Description
This alert is triggered when the obproxy process stops.
The ocp_agent process monitors the uptime of the processes of components in OceanBase Database. When the uptime of a process is 0, the process is stopped. This alert indicates that the process has stopped at the moment rather than for a long time. In the latter case, other status alerts are triggered.
Relevant alerts:
- observer process: observer_process_stop
- obproxy process: obproxy_process_stop
- obproxyd.sh process: obproxyd_process_stop
- ocp_agentd process: agentd_process_stop
- ocp_mgragent process: mgragent_process_stop
- ocp_monagent process: monagent_process_stop
Principle
| Parameter | Value |
|---|---|
| Metric | obproxy_uptime_delta_seconds |
| Source | The difference between the current time and the process creation time displayed in the 14th column of the stat file in the /proc/[pid] directory. |
| Collected metric | process_uptime_seconds |
| Metric expression | 0 - min(delta(process_uptime_seconds{name="obproxy",@LABELS}[@INTERVAL])) by (@GBLABELS) |
| Collection cycle | 5 seconds |
Alert rule
| Metric expression | Metric description | Default threshold | Detection cycle | Time before clearance |
|---|---|---|---|---|
| obproxy_uptime_delta_seconds > 0 | The negative offset value of uptime is used. A metric value greater than 0 indicates that the process has stopped. | 0 seconds | 30 seconds | 5 minutes |
Alert information
| Trigger method | Alert level | Scope |
|---|---|---|
| Based on the expression of the metric | Stopped | OBProxy |
Alert templates
Overview
- Template:
${alarm_target} ${alarm_name} - Example:
alarm_template_id=0:obproxy_cluster=ODPT2-2000005:host=xxx.xxx.xxx.xxx. The obproxy process stopped.
- Template:
Details
- Template:
OBProxy cluster: ${obproxy_cluster}. Host: ${host}. Alert: ${alarm_name}. The process has been running for ${value_shown}. - Example:
OBProxy cluster: ODPT2. Host: xxx.xxx.xxx.xxx. Alert: The obproxy process stopped. The process has been running for 1 day 15 hours 12 minutes 51 seconds.
- Template:
Impact on the system
After the obproxy process stops, it can be restarted by the obproxyd.sh process. Before the obproxy process is restarted, business applications are disconnected. This results in business interruption, such as a QPS drop.
Possible causes
- The memory usage of the obproxy process exceeds the threshold.
- Other exceptions.
Solutions
After the obproxy process stops, the obproxyd.sh process tries to restart it. If the obproxyd.sh process stops unexpectedly, you need to manually restart the obproxyd.sh process.
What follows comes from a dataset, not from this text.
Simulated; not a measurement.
{"formula": "Mg4VO5", "space_group": "I4/m", "property": "lattice thermal conductivity", "of": {"temperature_K": 600}, "method": {"name": "the phonons' Boltzmann equation with three-phonon, four-phonon and isotope scattering but none by spins, and wave-like tunnelling between branches, on forces from r²SCAN+U", "program": "The DFT code, phono3py 4.13 and FourPhonon 1.3, with our own scripts for the force constants", "known_error": "In our test of r²SCAN near 300 K on 44 crystals that are bonded in three dimensions, it lay typically 13% above single crystals' measured values and 50% above polycrystals', and one in ten was off by a factor of 2. None of those was a metal or a magnet, or held hydrogen."}, "notes": ["The crystal is taken as perfectly ordered, and any mixing of its elements on one kind of site, as in a solid solution, would usually lower the conductivity, and greatly if their masses differ widely.", "The conductivity is a mean over directions, for the perfect lattice as it is at 0 K, whether or not that survives to this temperature.", "The force constants were fitted to the forces in 32 randomly displaced supercells, with Born charges found by perturbation theory with PBEsol+U, on the crystal as relaxed in that, with a U of 2.4 eV on V.", "The strongest bonds set the cubic forces' share, which says little of a loosely held atom.", "The carriers' medians are weighted by the heat that each mode carries, and that of the free path needn't be the product of the other two. These medians follow whichever modes still carry the heat, so more scattering can raise them.", "Branches are counted from the lowest at each wavevector.", "The phonons' mesh has 882 wavevectors, and a listed mode's share of the heat is that of all its equivalent wavevectors together. The modes nearest Γ also stand for the longer waves that the mesh misses, so their shares, and those of the lowest frequencies, depend on the mesh.", "Tunnelling between branches is in the conductivity, and is left out of the shares of the heat and of the medians.", "The grains' walls are taken to scatter every phonon. The values by axis within one grain have the bulk crystal's tunnelling.", "An element's sites are numbered in the order in which the structure lists them.", "The heat capacity and the diffusivity too are the vibrations' alone.", "Wavevectors q are in the reciprocal axes of the conventional cell.", "The remaining notes are on the crystal's structure and ground state.", "A non-collinear magnetic order, of which none was calculated, may be lower.", "In our tests on oxides, the gap in r²SCAN with a U missed measured ones by 0.5 eV on average, and was about as often too wide as too narrow.", "r²SCAN+U can choose the wrong magnetic order, or give one to a crystal that really has none."], "caution": "The crystal's structure or ground state is in some doubt; see the notes after the results.", "values": {"conductivity_W_per_m_K": 15, "conductivity_by_axis_W_per_m_K": {"a": 15, "b": 15, "c": 15}, "isotopically_pure_conductivity_W_per_m_K": 15, "conductivity_in_100_nm_grains_W_per_m_K": 10, "conductivity_by_axis_within_one_100_nm_grain_W_per_m_K": {"a": 9.9, "b": 9.9, "c": 10}, "frequency_below_which_heat_is_carried_in_100_nm_grains_cm-1": {"50%": 190, "90%": 354}, "percent_of_heat_by_the_lowest_three_branches_in_100_nm_grains": 66, "lattice_thermal_diffusivity_mm2_per_s": 3.7, "isochoric_heat_capacity_MJ_per_m3_K": 4.04, "heat_carriers": {"median_free_path_nm": 25, "median_speed_km_per_s": 5.4, "median_lifetime_ps": 4.3, "percent_of_heat_capacity_that_carries_half_the_heat": 0.88}, "frequency_below_which_heat_is_carried_cm-1": {"50%": 142, "90%": 331}, "percent_of_heat_by_frequency_cm-1": {"0 to 50": 10, "50 to 100": 26, "100 to 150": 15, "150 to 200": 16, "200 to 250": 12, "250 to 300": 6, "300 to 350": 7, "350 to 400": 3, "over 400": 4}, "percent_of_heat_by_branch": {"1": 16, "2": 45, "3": 16, "4": 3, "5": 1, "6": 1, "7 to 30": 17}, "modes_that_carry_the_most_heat": [{"branch": 2, "at": "q = (1/7, 0, 0)", "equivalent_wavevectors": 4, "frequency_cm-1": 41, "speed_km_per_s": 5.7, "lifetime_ps": 120, "percent_of_heat": 9.3}, {"branch": 2, "at": "q = (1/7, 1/7, 0)", "equivalent_wavevectors": 4, "frequency_cm-1": 58, "speed_km_per_s": 5.7, "lifetime_ps": 64, "percent_of_heat": 4.4}, {"branch": 2, "at": "q = (0, 0, 1/9)", "equivalent_wavevectors": 2, "frequency_cm-1": 50, "speed_km_per_s": 5.7, "lifetime_ps": 81, "percent_of_heat": 4.0}, {"branch": 1, "at": "q = (0, 0, 1/9)", "equivalent_wavevectors": 2, "frequency_cm-1": 50, "speed_km_per_s": 5.7, "lifetime_ps": 81, "percent_of_heat": 4.0}, {"branch": 2, "at": "q = (1/7, 0, 1/9)", "equivalent_wavevectors": 8, "frequency_cm-1": 65, "speed_km_per_s": 5.7, "lifetime_ps": 17, "percent_of_heat": 2.6}, {"branch": 2, "at": "q = (2/7, 0, 0)", "equivalent_wavevectors": 4, "frequency_cm-1": 81, "speed_km_per_s": 5.5, "lifetime_ps": 31, "percent_of_heat": 1.7}, {"branch": 3, "at": "q = (1/7, 0, 1/9)", "equivalent_wavevectors": 8, "frequency_cm-1": 103, "speed_km_per_s": 8.9, "lifetime_ps": 4.4, "percent_of_heat": 1.6}, {"branch": 3, "at": "q = (1/7, 1/7, 1/9)", "equivalent_wavevectors": 8, "frequency_cm-1": 122, "speed_km_per_s": 8.9, "lifetime_ps": 4.3, "percent_of_heat": 1.4}], "heat_capacity_weighted_anharmonic_linewidth_percent_of_frequency": 1.9, "cubic_forces_at_classical_thermal_displacements_percent_of_harmonic": 18, "four_phonon_percent_of_heat_carrying_phonons_scattering": 12, "tunnelling_percent_of_conductivity": 6}, "structure": {"cell": {"a": 6.692, "c": 4.237}, "sites": [["Mg", "8h", 0.1995, 0.3988, 0], ["V", "2a", 0, 0, 0], ["O", "2b", 0, 0, 0.5], ["O", "8h", 0.1035, 0.6944, 0]], "relaxed_in": "r²SCAN+U (U = 1 eV on V)", "starting_structure": "a calculated one from the Alexandria database"}, "ground_state": {"method": "r²SCAN+U", "program": "dft", "energy_above_hull_meV_per_atom": 12, "magnetic_order": "antiferromagnetic"}, "notes_on_the_results": {"notes": ["The forces are those of the antiferromagnetic state that was calculated, at 0 K. Its spins then have less symmetry than the crystal, so the fit averages the force constants over their domains, and misses the harmonic forces by 0.5%. Heat that the spins carry is left out, and so is their scattering of phonons. That scattering would lower the lattice's part, above all where the spins are disordered. In our test at 300 K, MnF₂, MnO and MnTe, and NiO and Fe₂O₃ with a U, came out at 0.7 to 1.4 times their measured conductivities, but Cr₂O₃ at 3.4 times.", "The conductivity would be 20% higher without four-phonon scattering, and unchanged in the relaxation-time approximation.", "Our own correction for the longest sound waves, which phono3py's mesh samples poorly, gives 12% of the conductivity.", "Tunnelling isn't calculated again for the mean values without four-phonon scattering, with one isotope of each element and in grains, but is held at 0.90 W/(m K).", "By the fitted force constants, the lowest optical mode at Γ is 273 cm⁻¹, moving the atoms mostly along c, with 57% of its kinetic energy on V, 24% on Mg and 18% on O (13% on O1); and the lowest mode of the waves that double the cell, at q = (1/2, 1/2, 0), is 174 cm⁻¹, moving the atoms mostly perpendicular to c, with 45% of its kinetic energy on V, 29% on Mg and 25% on O (16% on O2).", "A separate calculation of its harmonic spectrum, by frozen waves, found no imaginary mode at its own wavevectors.", "The remaining notes are on the crystal's structure and ground state.", "The lowest calculated mixture of competing phases rests on the fitted energy of V, with which that metal's compounds are usually off by 0.1 eV for each of its atoms, and seldom by over 0.3. Alloys and other metal-rich compounds of V are left out in r²SCAN+U, and one of them might lower the mixture."]}, "run_times": {"this_property": ["Drawing of randomly displaced supercells: 4 s on 4 vCPUs (AMD EPYC).", "r²SCAN+U single point, 36 runs (spin-polarised): from 26 s (120 atoms, 4 k-points) to 2.8 min (200 atoms, 2×2×2 k-mesh) on 16 vCPUs (AMD EPYC), summing to 29 min.", "PBEsol+U single point (40 atoms, 3×3×3 k-mesh, spin-polarised): 9 s on 4 vCPUs (AMD EPYC).", "PBEsol+U single point (40 atoms, 96 k-points, spin-polarised): 9 s on 16 vCPUs (AMD EPYC).", "PBEsol+U relaxation (40 atoms, 3×3×3 k-mesh, spin-polarised, 5 steps): 7 s on 16 vCPUs (AMD EPYC).", "PBEsol+U single point with band energies, 2 runs (40 atoms, 96 k-points, spin-polarised): 12 s (bands at 3 k-points) and 21 s (bands at 43 k-points) on 16 vCPUs (AMD EPYC).", "PBEsol+U DFPT permittivity and Born charges with their ground state (40 atoms, 45 k-points, 96-point k-mesh for the field's response in a reduced basis, spin-polarised): 5.5 min on 32 vCPUs (AMD EPYC).", "phono3py and FourPhonon, phonon Boltzmann transport with three-phonon scattering and randomly sampled four-phonon processes, after a fit of force constants to given forces (10 atoms, 882 three-phonon q-points): 2.9 min on 16 vCPUs (Intel Xeon).", "Together these used 12 vCPU-hours."]}}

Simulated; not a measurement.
{"formula": "Ca2Pd6BiSb", "space_group": "C2/m", "property": "Bader charges", "method": {"name": "r²SCAN, with Bader's analysis of the density", "program": "our DFT code", "known_error": "In our tests on over 100 crystals, our DFT code's and VASP's mean charges of an element differed by 0.01 e in the median, and by about 0.3 e at most, in perchlorates, where our DFT code's match a calculation with all the electrons."}, "notes": ["A Bader charge is not an oxidation state: in a salt it's usually smaller, and in an alloy it also counts how the atoms share the space.", "Our own script averages the atoms' charges, and gives any maximum of the density on a bond between two like atoms of a non-metal or metalloid to those atoms.", "Electrons between the atoms, as in an electride, count as an atom's unless the density has a maximum there.", "The values leave out spin–orbit coupling."], "values": {"mean_charges_e": {"Ca": 1.41, "Pd": -0.48, "Bi": -0.01, "Sb": 0.08}, "mean_basin_volumes_Å3": {"Ca": 13.7, "Pd": 20.7, "Bi": 26.3, "Sb": 23.7}}, "structure": {"cell": {"a": 12.007, "b": 5.533, "c": 7.934, "beta": 130.17}, "sites": [["Ca", "4i", 0.4954, 0, 0.2464], ["Pd", "4i", 0.1919, 0, 0.4442], ["Pd", "8j", 0.2439, 0.2487, 0.8051], ["Bi", "2a", 0, 0, 0], ["Sb", "2c", 0, 0, 0.5]], "relaxed_in": "r²SCAN", "starting_structure": "a calculated one from the Alexandria database"}, "ground_state": {"method": "r²SCAN", "program": "our DFT code", "energy_above_hull_meV_per_atom": 88, "magnetic_order": "none"}, "run_times": {"this_property": ["Our DFT code, r²SCAN single point with Bader charges (10 atoms, 480 k-points): 29 s on 16 vCPUs (Intel Xeon)."]}}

cd /opt/taobao/install/obproxy-3.4.0 && bin/obproxyd.sh -c start -r /home/admin/logs/obproxy -n ODPT2 -p 2883If the obproxyd.sh process is running but not the obproxy process, you cannot manually restart the obproxy process. In this case, perform the following troubleshooting operations:
If you have started OBProxy by specifying the
obproxy_config_server_urlparameter, check whether the config server is running. The config server service is provided by OceanBase Cloud Platform (OCP).Get the error logs and core dump file of the obproxy process, and contact OceanBase Technical Support.